Why you should care:
Have you ever met someone that is so smart and so accomplished and yet so engaging in their personhood that every time you see them is memorable? That is how it is with Merrell-Ann Phare. She is not a flash in the pan expert, but someone that will dazzle you with her in depth knowledge of water, the law and Indigenous rights. So if you get a chance to hear her, like on this podcast, you would be wise to listen.
Water is on the mind of everyone these days as we see flooding, drought and extreme weather events across Canada and the globe. This is a moment in time when we must tackle these issues and we must tackle them together.
Merrell-Ann discusses her experience across Canada using the Collaborative Consent Model where agreements were reached in areas that are incredibly polarized and where problems are considered intractable.
According to Merrell-Ann the time has come for all levels of government to find new ways to address their shared interests and the Collaborative Leadership Initiative is one way to do just that.
On today’s podcast
In this episode I sit down with Merrell-Ann Phare, a lawyer, writer and the founding Executive Director of the Centre for Indigenous Environmental Resources (CIER), a First Nation charitable environmental organization. Merrell-Ann has recently been appointed as a commissioner on the International Joint Commission.
Merrell-Ann discusses her time in law school and the moment when she decided to dedicate her career and her life’s work to furthering Indigenous rights.
Merrell-Ann discusses what is possible when new approaches that allow everyone a place at the table are explored from the onset to get agreement on really tough issues.

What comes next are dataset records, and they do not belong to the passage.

* YTiO₃ [P3m1, No. 156], 10 GPa: LDA net magnetization 0.2 μB per atom; vs measured: YTiO3 (phase not stated) at ambient pressure: saturation moment per atom = 0.168 μB (4.2 K, b and c are easy axes, magnetization)
* TaTiPb₂O₆ [Pmm2, No. 25], 1.5 GPa: GGA-PBEsol net magnetization 0.1 μB per atom
* cubic CaRuO3 [Pm-3m]: optB88-vdW net magnetization 0.3 μB per atom
* layered NiLiO₂, biaxially strained by +1.2% in the (0001) plane: GGA-PBE net magnetization 0.2 μB per atom
* MnLi₂Si₂O₆ [C2/c, No. 15]: PBE+U net magnetization 0.5 μB per atom
* Ni₂FeAg₃O₆ [C2/m, No. 12]: PBE+U net magnetization 0.6 μB per atom
* PdCuNa₄F₈ [P-1, No. 2], biaxially strained by -1.6% in the (100) plane: vdW-DF-cx net magnetization 0.1 μB per atom
* FePdCo [P-3m1, No. 164]: LDA (VWN) net magnetization 1.5 μB per atom
* Ru₂PbSrO₆ [I-42m, No. 121], biaxially strained by -0.5% in the (110) plane: GGA-PBEsol net magnetization 0.3 μB per atom
* HfCoNiSi2 [I-4m2]: GGA-PBE net magnetization 0.2 μB per atom
* Co₂Hf [Fd-3m, No. 227]: r²SCAN (remark: doubtful) net magnetization 0.7 μB per atom
* Y10NiCd3 [P63/mmc]: GGA-PBE net magnetization 0.0 μB per atom
* PtNi [P-6m2, No. 187]: GGA-PBE net magnetization 0.5 μB per atom; vs measured: Ni0.5Pt0.5 (alloy, Fm-3m): saturation moment per atom = 0.22 μB (average moment per atom)
* NiPd [P-6m2, No. 187], biaxially strained by +0.75% in the (10-10) plane: GGA-PBEsol net magnetization 0.5 μB per atom
* NiPtCsF₆ [Imma, No. 74]: r²SCAN net magnetization 0.2 μB per atom
* CdMnO2 [R-3m], -1.2% biaxial strain in the (0001) plane: GGA-PBE net magnetization 1.2 μB per atom
* NaCrW2O8 [P2/c]: PBE+U net magnetization 0.0 μB per atom
* B2 FeCo: GGA-PBEsol net magnetization 2.2 μB per atom; vs measured: saturation moment per atom = 2.5 μB (0 K)
* L10 FePt [P4/mmm]: WC net magnetization 1.6 μB per atom; vs measured: net moment = 1.7 μB/atom
* FeNaSe₂O₈ [C2/m, No. 12]: r²SCAN net magnetization 0.4 μB per atom
* CrSc₂YO₆ [Cmc2₁, No. 36]: r²SCAN net magnetization 0.3 μB per atom
* Co [Im-3m, No. 229]: GGA-PBE net magnetization 1.7 μB per atom; vs measured: saturation moment per atom = 1.41 μB (bcc)
* BiCe₂O₂ [I4/mmm, No. 139]: SCAN net magnetization 0.3 μB per atom
* Ni₂RuGe [Fm-3m, No. 225], cell parameters taken from RuNi₂Sn: GGA-PBEsol net magnetization 0.2 μB per atom
* NiPt₂Co [Pmmm, No. 47], biaxially strained by -4.5% in the (001) plane: AM05 net magnetization 0.7 μB per atom
* NiPtFeMn [Pmmm, No. 47], +2.25% [100]/[010] shear strain: LDA net magnetization 0.0 μB per atom
* Ni₉Fe₂Mn [Cmmm, No. 65], biaxially strained by +1.6% in the (001) plane: revTPSS net magnetization 1.3 μB per atom
* MnMgGe [P4/nmm, No. 129], under uniaxial strain of -0.75% in the [001] direction: GGA-PBE net magnetization 0.7 μB per atom
* Cr₂ScSi₂ [P2/c, No. 13]: GGA-PBE net magnetization 0.0 μB per atom
* Hf₂FeLiO₆ [Pmm2, No. 25], 8 GPa: HSE net magnetization 0.5 μB per atom
* TiVS4, sheet, on the lattice of HfVS4: GGA-PBEsol net magnetization 0.2 μB per atom
* Cr₄Cu₃SrO₁₂ [Im-3, No. 204]: PBE+U net magnetization 0.2 μB per atom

In her time serving as the Chief Negotiator for the Government of the Northwest Territories, Merrell-Ann shares her experience in bringing diverse groups of people together and create a process that allowed all parties to have their hand on the pen. This resulted in a pivotal transboundary water agreement in the Mackenzie River Basin considered by many to the gold standard.
During our conversation, Merrell-Ann also discusses the importance of moving the high-level agreement and recommendations such as the United Nations Rights of the Indigenous People (UNDRIP) and the 94 Calls to Action in Truth and Reconciliation (TRC) into concrete actions.
Thorough her numerous roles in her long career and advocacy, Merrell-Ann is a true boots-on-the-ground practitioner and who consistently puts vision into action.
Over the past two years, Merrell-Ann has led the Collaborative Leadership Initiative – a governance initiative that brought 12 Chiefs and 16 Mayors and Reeves to the table to begin forging a new relationship and path forward, together.
TC 13:01 The most water decision making happens at the ground level. There is so much unexercised power between Indigenous people and their local municipal neighbours in their authorities and jurisdictions they have.
TC 13:54 It started though with those Chiefs, mayors and reeves having to recognize, and seeing if they did recognize, or agree, that the status quo wasn’t good enough anymore.